Ads for Slaves on Big Tech (Who Ban Dissent Right) By Paul Walker
Let’s quote this from a mainstream site, the BBC, which we know is juicy and perennially tasty, never giving us false news, but always news delivered in a crisp posh English upper-crust accent, even in print:
https://www.bbc.com/news/technology-50228549
“Drive around the streets of Kuwait and you won't see these women. They are behind closed doors, deprived of their basic rights, unable to leave and at risk of being sold to the highest bidder. But pick up a smartphone and you can scroll through thousands of their pictures, categorised by race, and available to buy for a few thousand dollars. An undercover investigation by BBC News Arabic has found that domestic workers are being illegally bought and sold online in a booming black market. Some of the trade has been carried out on Facebook-owned Instagram, where posts have been promoted via algorithm-boosted hashtags, and sales negotiated via private messages. Other listings have been promoted in apps approved and provided by Google Play and Apple's App Store, as well as the e-commerce platforms' own websites. "What they are doing is promoting an online slave market," said Urmila Bhoola, the UN special rapporteur on contemporary forms of slavery. "If Google, Apple, Facebook or any other companies are hosting apps like these, they have to be held accountable." After being alerted to the issue, Facebook said it had banned one of the hashtags involved. Google and Apple said they were working with app developers to prevent illegal activity. The illegal sales are a clear breach of the US tech firms' rules for app developers and users. However, the BBC has found there are many related listings still active on Instagram, and other apps available via Apple and Google.
Slave market
Nine out of 10 Kuwaiti homes have a domestic worker - they come from some of the poorest parts of the world to the Gulf, aiming to make enough money to support their family at home. "This is the quintessential example of modern slavery," said Ms Bhoola. "Here we see a child being sold and traded like chattel, like a piece of property." In most places in the Gulf, domestic workers are brought into the country by agencies and then officially registered with the government. Potential employers pay the agencies a fee and become the official sponsor of the domestic worker.

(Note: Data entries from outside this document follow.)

[lab-measured] PbNi0.04Zn0.0267Nb0.1333Zr0.4Ti0.4O3 (ceramic, permittivity maximum, diffuse transition): ferroelectric Curie temperature = 302 °C
[lab-measured] Pb2KNb5O15 (Amm2, orthorhombic tungsten bronze, approximate): ferroelectric Curie temperature = 460 °C
[lab-measured] NaH3(SeO3)2 (phase II to I transition): ferroelectric Curie temperature = -79 °C
[lab-measured] K3Li2Nb5O15 (tungsten bronze): ferroelectric Curie temperature = 430 °C
[lab-measured] NaBa2Nb5O15 (tungsten bronze, approximate): ferroelectric Curie temperature = 560 °C
[lab-measured] LiTaO3 (congruent (Li-deficient) composition, approximate): ferroelectric Curie temperature = 600 °C
[lab-measured] Ba0.85Ca0.15Zr0.1Ti0.9O3 (ceramic, doped with 0.3 wt% Li2CO3): ferroelectric Curie temperature = 80 °C
[lab-measured] Sr4NaLiNb10O30 (tetragonal tungsten bronze): ferroelectric Curie temperature = 260 °C
[lab-measured] Sr0.75Ba0.25Nb2O6 (tetragonal tungsten bronze): ferroelectric Curie temperature = 40 °C
[lab-measured] BaTiO3 (perovskite, approximate, cubic to tetragonal on cooling): ferroelectric Curie temperature = 120 °C
[lab-measured] K0.5Na0.5Nb0.97Sb0.03O3 (ceramic, perovskite, textured, F001 97%): ferroelectric Curie temperature = 352 °C
[lab-measured] Pb0.99Mo0.01Zr0.57Ti0.42O3 (ceramic, sintered in air): ferroelectric Curie temperature = 385 °C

Values from experiment

formula	reflectance (experimental) [%]
Al (film, at 10000 nm, coated plane mirror, directional-hemispherical)	98.1
CaTiO3 (Pnma, at 546 nm, perovskite, natural mineral)	16.7
PdSbSe (P213, at 470 nm, milotaite, synthetic)	48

Under what is known as the Kafala system, a domestic worker cannot change or quit her job, nor leave the country without her sponsor's permission.
However, while slavery sales are on-going on the net, the censorship continues of not only sites critical of immigration, but also most alternative health and anti-vaxxer sites. It is so obvious that allowing this power to be monopolised by globalists with an agenda, was a grand folly that will destroy the world as we know it.